Verzyl, while not wanting to attribute any her troubles in the competition to the new format, did notice a different dynamic from the rest.

“I think it’s interesting,” she said. “I don’t necessarily think it’s bad or good. It’s another challenge that everyone else is dealing with in the room, so it’s not like you’re on your own having to overcome that. I did feel like it kind of put a stop to my flow, my competition flow. I fell like once you get to three rounds, OK, you’re in a rhythm now. And it kind of put an abrupt stop to that I felt was uncomfortable, but again, everyone’s dealing with it.”

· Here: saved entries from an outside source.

Cd4HgS4Te [Imm2], +2% biaxial strain in the (001) plane, other dimensions held by PET-OMat-S (machine-learned potential) => strain-induced change in total energy 6.898 meV/atom, average in-plane stress (tensile positive) 1.881 GPa
WPt2 [Immm], +2% biaxial strain in the (001) plane by EAM (force field) => strain-induced change in total energy 9.035 meV/atom, average in-plane stress (tensile positive) 4.344 GPa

Ag2CuIn2 [I4/mmm] by SevenNet-0 (machine-learned potential) -> lowest optical phonon at the zone centre (negative if imaginary) 34.04 cm⁻¹
MgTaCo2 [Fm-3m], on the lattice of MgTaRu2 by HSEsol -> calculated band gap 0.00 eV
PtPdSe2O6 [P-1], -3% uniaxial strain along [001] by rSCAN -> hole mass (harmonic mean over directions) 1.950 m_e
Cd5FeZr6 [Immm] by r²SCAN -> volume 20.6 Å³ per atom
InKFr2Cl6 [Fm-3m] by PET-MAD-S 1.6 (machine-learned potential) -> lowest optical phonon at the zone centre (negative if imaginary) 15.60 cm⁻¹
FeCo2Si [Pm-3m] by r²SCAN (remark: doubtful: it includes the strain energy of another functional's geometry) -> formation energy -0.32 eV per atom; vs lab value: FeCo2Si (Fm-3m): formation enthalpy = -154 kJ/mol (powder, 298 K, high-temperature direct synthesis calorimetry)
MgCaC2N4 [R-3m] by PET-OMat-S (machine-learned potential) (remark: without LO-TO splitting) -> highest zone-center phonon 2274 cm⁻¹
In4AgCu3Hf4Mg4 [P-43m] by rMS-RPBEl (remark: doubtful) -> density of states within about 0.4 eV of the Fermi level 0.414 states/eV per atom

Simulation summary

MACE-MPA-0 (machine-learned potential) predicts that a neutral missing cesium atom in B2 cesium chloride (32-atom supercell, Cl-rich conditions) has a defect formation enthalpy ΔHf of -0.79 eV.
HSE06 hybrid DFT gives a Sr2PH(11-20) slab in P3m1, no. 156 (4.4 Å thick layer) a calculated direct gap Eg,dir of 2.066 eV.
DFT (PBE) predicts that Mg6S4TeSe in P3 (remark: doubtful: it includes the strain energy of another functional's geometry) has an E_form of -1.30 eV atom⁻¹.
PBE+D3(BJ) predicts that a nanosheet of 4H-lead(II) iodide (3-layer-thick film) has an electron affinity (EA) of 3.82 eV.
PBE+D3(BJ) predicts that a GaIn2NAs2(100) slab in I-4m2, no. 119 (8.0 Å thick layer) has a WF of 4.54 eV.
LDA (VWN) predicts that titanium disulfide in P-3m1, no. 164 has a mean density of states in a window of roughly ±0.2 eV centred on EF of 0.207 states/eV per atom and a mean Fermi velocity ⟨vF⟩ of 3.558 10⁵ m/s.
DFT (PBE) gives a MoGeSi(100) slab in Pmn21, no. 31 (3.4 Å thick layer) a surface energy σ of 1.83 J/m^2.
WC gives a delta-tungsten mononitride(11-20) slab in P-6m2, no. 187 (5.7 Å thick layer) (remark: doubtful) a mean density of states in a window of roughly ±0.2 eV centred on EF of 0.353 states/eV per atom.
r2SCAN+rVV10 predicts that CrTiHfN3 in Imm2, no. 44 has a calculated energy band gap of 0.00 eV.
DFT-LDA gives a nanosheet of CdBiO2Cl in P21/m, no. 11 (1 monolayer) a cleaving energy of 0.83 J/m^2.
DFT (PBE) predicts that a nickel(001) slab (8.7 Å thick layer) (remark: doubtful: it includes the strain energy of another functional's geometry) has a surface energy σ of 2.25 J/m^2. When Ni (Fm-3m) is measured, the mean surface energy is 2.28 J/m² (solid-vapor surface).
WC predicts that Ba substituting for Ac (8-fold site) in LiAc4HgGe2 in R-3m (25% Ba) has a mean density of states in a window of roughly ±0.4 eV centred on EF of 0.807 states/eV per atom.
MACE-MPA-0 (machine-learned potential) gives ZrTa7C8 in P2/m, no. 10 a bulk modulus B0 of 370 GPa.
RPBE predicts that nitrogen at the oxygen position (next to 1 Hf and 2 W) in HfW2TiO8 in Cmmm, no. 65 (1 of 16 replaced) (remark: doubtful: the average over energy may be far from the value at the Fermi level itself, and can even change the other way) has a mean density of states in a window of roughly ±0.4 eV centred on EF of 0.384 states/eV per atom.
DFT (PBEsol) gives an ordered ZnSe0.5Te0.5(11-20) slab in P3m1, no. 156 (8.3 Å thick layer) a mean NN distance of 2.446 Å, a height difference between the highest and lowest nuclei in the film of 6.940 Å and a shortest nearest-neighbor distance of 2.371 Å.
PBE+D3(BJ) predicts that the (11-20) surface of CdBeSeTe in P3m1 (6.2 Å film) (remark: doubtful: it includes the strain energy of another functional's geometry) has a surface energy σ of 0.50 J/m^2.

In the less subjective realm, all three diving finals had substantial movement in round-to-round placement. The 1-meter was a thriller, Pellacani taking the lead in the fourth round – i.e., the first round of the second finals tranche – then holding off a sensational dive from Verzyl in the final dive of the night to win by 0.25 points. Texas’ Bayleigh Cranford leapt four spots from seventh to third in the final round.

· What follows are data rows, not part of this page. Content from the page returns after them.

PET-MAD-S 1.6 (machine-learned potential) run on MoTiN2 in P-6m2 finished: Voigt–Reuss–Hill shear modulus = 172.2 GPa, polycrystalline Young's modulus (Hill) = 416.4 GPa, c11 = 471.6 GPa, c12 = 158.0 GPa, c13 = 95.13 GPa, c33 = 508.3 GPa
PET-OMat-S (machine-learned potential) run on Cu5 Ni4 Sn3 in P3m1 finished: Voigt–Reuss–Hill shear modulus = 26.80 GPa, polycrystalline Young's modulus (Hill) = 75.44 GPa, c11 = 213.2 GPa, c12 = 109.6 GPa, c13 = 85.55 GPa, c33 = 235.2 GPa
PET-OMat-S (machine-learned potential) run on I1 La1 Na1 P1 in P4/mmm finished: Voigt–Reuss–Hill shear modulus = 23.47 GPa, polycrystalline Young's modulus (Hill) = 58.73 GPa, c11 = 93.82 GPa, c12 = 41.93 GPa, c13 = 9.39 GPa, c33 = 62.90 GPa
PET-OMAD-S (machine-learned potential) run on Ta1 Ti1 in Cmmm finished: Voigt–Reuss–Hill shear modulus = 16.15 GPa, polycrystalline Young's modulus (Hill) = 46.57 GPa, polycrystalline Poisson's ratio ν (Hill average) = 0.442, polycrystalline longitudinal sound velocity = 3.724 km/s, polycrystalline shear wave velocity = 1.202 km/s, elastic-constant Debye temperature TD = 158.4 K
PET-MAD-S 1.6 (machine-learned potential) run on C2 Ge2 Hf1 Si3 in Cm finished: Voigt–Reuss–Hill shear modulus = 72.36 GPa, polycrystalline Young's modulus (Hill) = 181.9 GPa
PET-MAD-S 1.6 (machine-learned potential) run on Al2 As3 Ga4 N3 in P3m1 finished: Voigt–Reuss–Hill shear modulus = 54.59 GPa, polycrystalline Young's modulus (Hill) = 139.3 GPa, c11 = 169.0 GPa, c12 = 54.18 GPa, c13 = 73.36 GPa, c33 = 201.6 GPa
MACE-MPA-0 (machine-learned potential) run on Mn1 Ni9 Pt1 Ru1 in P4mm finished: Voigt–Reuss–Hill shear modulus = 94.23 GPa, polycrystalline Young's modulus (Hill) = 245.0 GPa, c11 = 289.3 GPa, c12 = 164.5 GPa, c13 = 162.6 GPa, c33 = 279.0 GPa
PBEsol run on Al1 Ga2 Sb3 in P3m1 finished: Voigt–Reuss–Hill shear modulus = 30.36 GPa, polycrystalline Young's modulus (Hill) = 76.37 GPa, c11 = 98.34 GPa, c12 = 32.76 GPa, c13 = 26.58 GPa
SevenNet-l3i5 (machine-learned potential) run on In2 Ni1 Pd1 Sn4 in P3̄m1 finished: Voigt–Reuss–Hill shear modulus = 11.81 GPa, polycrystalline Young's modulus (Hill) = 33.06 GPa, c11 = 64.32 GPa, c12 = 46.04 GPa, c13 = 47.08 GPa, c33 = 91.14 GPa
optB88-vdW run on Mo1 S1 Se1 in P6₃mc finished: Voigt–Reuss–Hill shear modulus = 36.03 GPa, polycrystalline Young's modulus (Hill) = 88.08 GPa, c11 = 187.1 GPa, c12 = 48.92 GPa, c13 = 12.02 GPa
PET-OMat-S (machine-learned potential) run on C5 Nb1 Si4 in R3m finished: Voigt–Reuss–Hill shear modulus = 97.70 GPa, polycrystalline Young's modulus (Hill) = 251.6 GPa, c11 = 399.1 GPa, c12 = 103.0 GPa, c13 = 78.74 GPa, c33 = 457.4 GPa
SevenNet-l3i5+D3(BJ) (machine-learned potential) run on ordered Sn₀.₂₅Si₀.₇₅O₂ in C2 finished: Voigt–Reuss–Hill shear modulus = 24.36 GPa, polycrystalline Young's modulus (Hill) = 49.42 GPa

Computed values

[r2SCAN] C11b WSi2 with Sb substituted on Si sites at the (114)[1-10] symmetric tilt grain boundary, on a Si site at a distance of 1.9 Å from the grain boundary plane, 1 solute atom per 0.82 nm² of boundary (remark: not checked against measurements): segregation energy from a substitutional site in bulk WSi2 (negative if bound) = -1.03 eV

Simulation summary

With HISS, we obtain for CaIn2Ga2(100) in I4/mmm (film thickness 6.8 Å) (remark: doubtful: it includes the strain energy of another functional's geometry) a surface energy σ of 0.62 J/m2.
With r2SCAN+rVV10, we obtain for ScAlN2(001) in P4/nmm (film thickness 8.4 Å) a surface energy σ of 1.31 J/m2.
Calculations on ZrTiPt2Si2(010) in Pmc21 (film thickness 14.9 Å) with DFT-PBEsol yield a surface energy σ of 2.51 J/m2.
Calculations on ScOsGe(10-10) in P-62m (film thickness 18.0 Å) with DFT-PBEsol yield a surface energy σ of 2.32 J/m2.
With DFT-PBEsol, we obtain for V8Au(110) in I4/mmm (film thickness 18.8 Å) a surface energy σ of 3.28 J/m2.
With DFT-r2SCAN, we obtain for the (11-20) surface of Sr2SbBr in R-3m (4.7 Å film) a surface energy σ of 0.52 J/m2.
With MS0, we obtain for YIr4Ga6(001) in I-42m (film thickness 4.6 Å) (remark: doubtful: it includes the strain energy of another functional's geometry) a surface energy σ of 1.81 J/m2.
With DFT-PBEsol, we obtain for the (010) surface of InGa3N2Sb2 in Cm (7.6 Å film) a surface energy σ of 0.40 J/m2.
With DFT-HSE06, we obtain for the (001) surface of KLiO in Cmce (12.8 Å film) a surface energy σ of 0.84 J/m2.
Calculations on the (100) surface of Ba2O in P4/nmm (5.1 Å film) with PET-MAD-S 1.6 (machine-learned potential) yield a surface energy σ of 0.22 J/m2.
With DFT-PBEsol, we obtain for Ru2Co(0001) in P-3m1 (film thickness 12.6 Å) a surface energy σ of 2.81 J/m2.
Calculations on the (001) surface of Sc5Rh6Ga in Immm (6.7 Å film) with GAM (remark: doubtful: it includes the strain energy of another functional's geometry) yield a surface energy σ of 1.79 J/m2.
Calculations on the (100) surface of BaNiSnGe2 in I4mm (9.1 Å film) with SevenNet-0 (machine-learned potential) yield a surface energy σ of 0.40 J/m2.
Calculations on Mg4Pd5Cu(101) in P4/mmm (film thickness 12.3 Å) with DFT-PBEsol yield a surface energy σ of 1.71 J/m2.
With DFT-HSE06, we obtain for Nb2WMo6(001) in C2/m (film thickness 9.8 Å) (remark: doubtful: it includes the strain energy of another functional's geometry) a surface energy σ of 3.30 J/m2.
With WC, we obtain for the (010) surface of Ga2AlBAs4 in Cm (9.6 Å film) (remark: doubtful: it includes the strain energy of another functional's geometry) a surface energy σ of 0.64 J/m2.
Calculations on Mg3Y3Zn2Al(10-10) in P-62m (film thickness 19.7 Å) with DFT (LDA) (remark: doubtful: it includes the strain energy of another functional's geometry) yield a surface energy σ of 1.38 J/m2.
Calculations on Hf2Zn2Ga(110) in Cmmm (film thickness 8.0 Å) with DFT (LDA) (remark: doubtful: it includes the strain energy of another functional's geometry) yield a surface energy σ of 2.32 J/m2.
Calculations on Pd3Au3Ga2(10-10) in P-62m (film thickness 6.1 Å) with DFT-r2SCAN yield a surface energy σ of 1.17 J/m2.
With SevenNet-0 (machine-learned potential), we obtain for Zr3B4(010) in Immm (film thickness 8.8 Å) a surface energy σ of 2.59 J/m2.
With DFT-r2SCAN, we obtain for Pt2B(010) in Fddd (film thickness 6.4 Å) a surface energy σ of 1.58 J/m2.
Calculations on K2MnCl4Br2(101) in I4/mmm (film thickness 22.6 Å) with DFT-PBEsol yield a surface energy σ of 0.07 J/m2.
With HSEsol, we obtain for Hf2CoSn(100) in P21/m (film thickness 10.9 Å) (remark: doubtful: it includes the strain energy of another functional's geometry) a surface energy σ of 1.53 J/m2.
Calculations on the (110) surface of Pt5Cu in P4/mmm (5.8 Å film) with PET-OMat-S (machine-learned potential) yield a surface energy σ of 1.88 J/m2.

On 3-meter, Verzyl led after three rounds, Minnesota’s Elna Widerstrom took the lead after four with Verzyl sliding to third, then Desharne Bent-Ashmeil of Tennessee led after five rounds before Verzyl won it in the sixth.

Might the new format have had something to do with the volatility? Verzyl thinks so. But if the reason for the movement is that divers are falling out of their rhythm, maybe that’s not ideal.

“I do want to say it is partially because of the break,” Verzyl said. “I don’t want to blame any mistakes on a break, because a mistake is one that I made, and the best athletes can overcome that and not let that affect them. But I do feel like it did disrupt at least my flow, so it probably did others. I honestly do feel like it was because of the break.”

All the divers stressed that there’s no advantage at play. The format is what it is. Everyone knows it. Everyone is equally affected. It’s a fair format.

But it is different. And for such a different format to be sprung upon NCAA divers for the first time at the end of the season is a significant change. Verzyl wondered if maybe mimicking the split at Zones qualifying meets as prep might be useful.

“In a final, you’re used to the fast moving pace,” Verzyl said. “There’s eight of us, and so you’re used to going and you get in this flow and this rhythm, whereas the break felt out of place. It was weird. It felt like I was in a prelim again, which prelims and finals have very different energy, and so it kind of did disrupt my finals pro.

“Everyone’s dealing with it, so it’s not like I can be mad at the situation, but I do think that it was a way to learn and figure out how to get yourself back into your flow once you’ve been taken out of it.”